Abbey: So core stuff?
Michael: Right. You know, it’s kinda like a piece of music: you can add some embellishment to it, but you can’t change the notes. Cause then you’d be changing the piece.
Abbey: And going on the music, so is it just kind of all Irish step music goes with any dance? Because I’ve noticed you guys use… they all kind of have a similar sound to them but they’re never the same whenever we’ve been to the classes. So is it just kind of, you can pick whatever one you want, or is it, you have a set tempo for some of them?

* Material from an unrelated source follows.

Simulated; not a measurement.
{"formula": "AuTeI", "space_group": "P2_1/c", "property": "the gap in a hybrid that is tuned to an exact condition in this crystal", "method": {"name": "an optimally tuned hybrid, starting from the crystal as relaxed in r²SCAN+rVV10", "program": "Our DFT code; Quantum ESPRESSO 7.5 and the patched development version 8.0dev_s227 for the tuning; Wannier90 4.0.3", "run_in": "an optimally tuned hybrid with spin–orbit coupling", "in_general": "It is a PBE-based variant of Wing et al.'s hybrid (arXiv:2012.03278). Exact exchange has a share 1/ε∞ at long range. At short range it is tuned until removing an electron from a valence Wannier function costs its level's depth. Elements beyond Ni bring spin–orbit coupling. On 16 simple solids' measured cells, ours missed measured gaps by 0.13 eV on average, 0.4 at worst, allowing for omitted zero-point motion. Quantum ESPRESSO gives the energies, Wannier90 the function, pydefect the images' term and our DFT code the bands. Our own scripts find the share and the function's level and spread, and take spin–orbit coupling and off-mesh edges from a simpler hybrid.", "caveats": ["With r²SCAN's permittivity in place of a hybrid's, this version's gaps lay 0.1 eV under the published method's on average in 16 solids, and 0.3 eV under at most."]}, "notes": ["The crystal as relaxed in r²SCAN+rVV10 was calculated, with no atom moved, in a hybrid based on PBE whose share of exact exchange changes smoothly with the distance between electrons, from one value to another, and is half-way at 1.3 Å. That distance, set by a range parameter of 0.2 per bohr, is held fixed. Quantum ESPRESSO and Wannier90 tuned the share, and our DFT code gave the bands.", "None of the solids behind this hybrid's stated error has an element beyond Ba, so its error here may be larger."], "caution": "Some of these results are doubtful; see the notes after them.", "structure": {"cell": {"a": 7.282, "b": 7.672, "c": 7.309, "beta": 105.5}, "sites": [["Au", "4e", 0.0312, 0.1372, 0.2663], ["Te", "4e", 0.1764, 0.634, 0.9862], ["I", "4e", 0.3214, 0.0899, 0.1063]], "relaxed_in": "r²SCAN+rVV10", "starting_structure": "a measured one from the Crystallography Open Database"}, "values": {"band_gap_by_the_optimally_tuned_hybrid_in_eV": 1.34, "excess_of_the_least_direct_gap_over_the_band_gap_by_the_optimally_tuned_hybrid_in_eV": 0.13, "tuned_share_of_exact_exchange_at_short_range_in_%": 34.8, "spread_of_the_Wannier_function_that_it's_tuned_on_in_Å²": 2.7}, "notes_on_the_results": {"notes": ["At long range the share is 8.6%, the inverse of the electronic permittivity, which by perturbation theory in r²SCAN is 11.6, the mean of the principal values 7.1, 12.8 and 15.0. One share is a rough description of screening that differs so much by direction.", "The share at short range was tuned on a Wannier function of the topmost isolated valence bands (10 per formula unit). Of the functions nearest to I, which make up 55% of the levels near the valence top, it had the highest mean level in a first trial. Its centre is at I, and its spread is 2.70 Å². The functions nearest to Te make up 41%, and tuning on one of them could move the gap by a few tenths of an eV or more.", "In exact theory, taking an electron out of the highest filled level costs just that level's depth. A solid's bands are too spread out to show whether a hybrid obeys this, so it is asked of the function. In a cell of 36 atoms, with 0.17 eV added for the hole's periodic images, taking the electron out cost 0.20 eV more than the depth at a share of 23%, and 0.01 eV more than the depth at a share of 34%. A straight line through those gives the tuned share, 34.8%. An error of a tenth in the images' term would move that by 1.0 points.", "Band gap in the tuned hybrid, with spin–orbit coupling: 1.34 eV, indirect, from Γ to a point near k = (0, 0.4, 0). The least direct gap is 1.47 eV, at a point near k = (0.03, 0.39, 0.08). Without the coupling the band gap is 1.57 eV. The change that the coupling makes was found on a coarser k-mesh. Here k is in the reciprocal axes of the conventional cell."]}, "run_times": {"this_calculation": ["Our DFT code, r²SCAN DFPT permittivity and Born charges with their ground state (12 atoms, 60 k-points, further k-points of its own for the field's response): 2.4 min on 16 vCPUs (Intel Xeon).", "pydefect, image-charge correction: 2 s on 4 vCPUs (AMD EPYC).", "Our DFT code, PBE-based global hybrid single point with band energies (12 atoms, 40 k-points, bands at 10 k-points): 3.8 min on 32 vCPUs (Intel Xeon).", "Our DFT code, PBE-based global hybrid single point with band energies (12 atoms, 12 k-points, bands at 12 k-points): 2.5 min on 16 vCPUs (AMD EPYC).", "Our DFT code, range-separated hybrid single point (12 atoms, 40 k-points): 2.3 min on 32 vCPUs (Intel Xeon).", "Our DFT code, range-separated hybrid single point (12 atoms, 12 k-points): 54 s on 16 vCPUs (Intel Xeon).", "Our DFT code, r²SCAN+SOC single point with band energies (12 atoms, 16 k-points, with a search for the band edges over many further k-points): 26 s on 16 vCPUs (Intel Xeon).", "Our DFT code, PBE-based global hybrid+SOC single point with band energies (12 atoms, 12 k-points, bands at 4 k-points): 6.3 min on 32 vCPUs (AMD EPYC)."]}}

Michael: For Ceilidh dancing for the most part, we’re gonna be doing reels and jigs. So, in Irish dancing, there’s a bunch of different types of dances, and really, that comes down to the speed and the tune. So how fast the song goes and what’s the tune? But for Ceilidh dancing we’re mainly doing reels and jigs. There is set times for reel and jigs, but most of the time if you’re doing a Ceilidh and there’s live music, it’s whatever tempo the musicians take it at. Yeah for the most part it, there’s a bunch of Irish tunes like Cooley’s Reel, that’s a really popular one, or Haymaker’s Jig, something like that. There’s tunes that are generally Irish bands that are gonna be playing and pretty much any of those will work for a Ceilidh. There are Ceilidhs, though, where they do have set songs. So you can only dance certain songs to that Ceilidh. So like “Haste to the Wedding,” you dance it to the song “Haste to the Wedding.” You can’t dance it to any other…
Abbey: There’s nothing else.
Michael: Right, exactly! So that’s how that works. Some they… yeah some Ceilidhs require a certain dance, and others it’s just, pick a tune. You know?
Abbey: Whatever you want, go with it!
Michael: Exactly, so…
Abbey: Okay, so our only encounter with Irish step dancing has been that class, and it’s predominantly women in the class that you guys teach. But in the broader world of Irish step dancing, do you see it more as like gender specific where it’s more women do it or is it kinda equal?
Michael: Well, originally, Irish step dancing was done by men. So women didn’t really, do the solo step dancing, so the solo dancing was primarily done by men. So that’s the set dancing, solo reels, jigs, all that… all that. Mainly done by men. And then somewhere along the line they started to and… I don’t have dates [laugh]…
Abbey: Don’t really have a time frame, but we know it happened.
Michael: Yeah, somewhere along the line, they had a… they wanted to get, um, women more involved with the set dancing, so they actually created the slip jig, which is a… I guess you could say more of like an adagio, more of a smooth type of dance. It’s supposed to be more ballet-like, and that was to try to get women more involved in Irish dancing, but now I would say women are definitely the dominant dancing force in the Irish dance world. There’s a lot of girls who are competing and they’re more involved in this and it’s very much… girl power. But there’s men that do it, too! There’s men that do that and it’s just as much of a competition. And when you go to the world’s levels, there’s lots of men. At the regional levels, it’s a little smaller, and the local levels, it’s really small. So basically, the bigger the competition is, you’ll see a lot more men.